In November 2021, we have warned DLC readers that the resale price maintenance ('RPM') is under increased scrutiny from the Czech Competition Authority ('CCA'). Using the example of the Baby Direkt case, we have demonstrated that there is a risk of severe fines for RPM due to the new CCA’s guidelines for setting fines. We have expressed our expectations that substantial fines for RPM will be a common phenomenon in the future in Czechia. And look, the future is already here!
Earlier this week, the CCA announced that it issued its first-instance decision in the Garland case, by which it imposed a fine of 96.75 million CZK (approx. 3.9 million EUR) on a garden equipment supplier. According to the CCA, Garland engaged in vertical agreements with its buyers (dealers) with the aim to fix their resale prices between 2013 and 2019. According to the CCA, Garland not only initiated the anticompetitive agreements, but also enforced them on retailers by mean of penalties.
It has also been proven by the CCA that some buyers participated in the RPM scheme by monitoring whether their competitors adhered to the set retail prices and, eventually, requested Garland to intervene in cases of non-compliance, i.e., to ensure unified – higher – prices. However, no sanctions were imposed on buyers, as this has been the common practice of the CCA so far.
The fine imposed on Garland is the highest RPM fine ever imposed by the CCA. The level of the fine is striking, as Garland cannot be considered a hegemon in the affected relevant markets. Even though the interbrand competition was not excluded, the application of the new guidelines for setting fines led to the imposition of the heavy fine, which is more than double the fine in the Baby Direkt case.

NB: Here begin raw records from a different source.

{"formula": "Ce-Pt-Zn-Al compound Ce₂Pt₄ZnAl₃", "sg": "No. 115", "case": "keeping the Ce₂Pt₄ZnSn₃ lattice", "xc": "PBEsol+SOC", "net magnetic moment [μB/atom]": 0.18}
{"formula": "Mn-Fe-Co-Pd compound Mn₃Fe₇Co₂Pd₂", "sg": "No. 99", "case": "keeping the Mn₃Fe₇Pt₂Pd₂ lattice", "xc": "DFT-PBEsol", "remark": "doubtful: the cells may be in different spin or electronic states, so their differences needn't come from the stated change", "net magnetic moment [μB/atom]": 2.23}
{"formula": "ZnGeSb₂", "sg": "No. 160", "xc": "DFT-r2SCAN", "density of states within about 0.2 eV of the Fermi level [states/eV per atom]": 0.188, "mean Fermi velocity [10⁵ m/s]": 5.033}
{"formula": "Ca-Ru-Pd-Zn compound Ca₂RuPdZn", "sg": "No. 44", "xc": "PET-OMat-S (machine-learned potential)", "volume [Å³/atom]": 21.2}
{"formula": "strontium magnesium platinum silicide (SrMgPt₂Si₂)", "sg": "No. 164", "xc": "WC", "density of states within about 0.2 eV of the Fermi level [states/eV per atom]": 0.375}
{"formula": "Pb₂Zn₂Se₃Te", "sg": "No. 5", "xc": "DFT-r2SCAN", "volume [Å³/atom]": 31.2}
{"formula": "Y-Hf-Zn-Al compound Y₃HfZn₂Al₆", "sg": "No. 160", "xc": "PET-OMat-S (machine-learned potential)", "lowest optical phonon at the zone centre (negative if imaginary) [cm⁻¹]": 88.79}
{"formula": "Mg-Nb-Ir compound Mg₃NbIr₄", "sg": "No. 65", "xc": "DFT-PBEsol", "volume [Å³/atom]": 15.0}
{"formula": "PbSiOSe₂", "sg": "No. 19", "xc": "SevenNet-0 (machine-learned potential)", "shear modulus (Hill average) [GPa]": 10.05, "Young's modulus (Hill average) [GPa]": 26.57, "Poisson's ratio (Hill average)": 0.322, "longitudinal speed of sound in a polycrystal [km/s]": 2.699, "transverse speed of sound in a polycrystal [km/s]": 1.383, "elastic Debye temperature [K]": 156.0}
{"formula": "nevskite (BiSe)", "sg": "No. 164", "case": "-1.5% axial strain in the [1-100] direction", "xc": "rVV10", "energy relative to the unstrained cell [meV/atom]": 0.912, "uniaxial stress, positive in tension [GPa]": -0.720}
{"formula": "Ta4Ir5P5", "sg": "I-4", "case": "at 4 GPa", "xc": "DFT-HSE06", "lattice constant a [Å]": 9.110, "lattice constant c [Å]": 5.841, "density [g/cm³]": 12.60, "mean distance to the nearest neighbour [Å]": 2.471}
{"formula": "V-Mn-Fe-Al compound V₂Mn₂FeAl", "sg": "No. 63", "xc": "DFT-PBEsol", "longitudinal speed of sound in a polycrystal [km/s]": 6.998, "transverse speed of sound in a polycrystal [km/s]": 3.618, "elastic Debye temperature [K]": 526.6}
{"formula": "Cu-Ni-Sn compound Cu₂NiSn₃", "sg": "No. 65", "xc": "BEEF-vdW", "formation energy [eV/atom]": 0.00}
{"formula": "Sn3Te4", "sg": "R-3m", "xc": "rVV10", "volume [Å³/atom]": 34.2}
{"formula": "barium strontium oxide (BaSrO₂)", "sg": "No. 187", "case": "+2% axial strain in the [11-20] direction", "xc": "GW (G₀W₀@PBE)", "theoretical smallest direct gap [eV]": 4.180}
{"formula": "vanadium tantalum sulfide (VTaS₄)", "sg": "No. 13", "xc": "PBEsol+DMFT", "largest lasting moment of a d shell in the paramagnet [μB]": 0.757, "largest instantaneous moment of a d shell [μB]": 1.965, "mass enhancement of the quasiparticles": 1.529}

The decision is not final and may be appealed. However, we do not expect that the Chairman of the CCA acting as the appellate body will make any substantial changes to the decision as regards the determination of the amount of the fine. He has repeatedly stated that fines must be severe enough to deter undertakings from violating competition law rules.
It will be interesting to see how the Garland case develops. The question of legality of the CCA’s guidelines for setting fines will be sorely challenged. Not for the first time, and certainly not for the last time. We will keep you informed.
We consider the application of the new guidelines for setting fines inappropriate and too strict. In many cases, it will lead to higher fines for verticals than for cartels. This is not good news for businesses using third parties to distribute their goods. Distribution relationships are still high on the CCA’s agenda. Only the court will confirm whether the policy of draconian penalties for this type of conduct is legal and proportionate. Until then, anything will hardly change.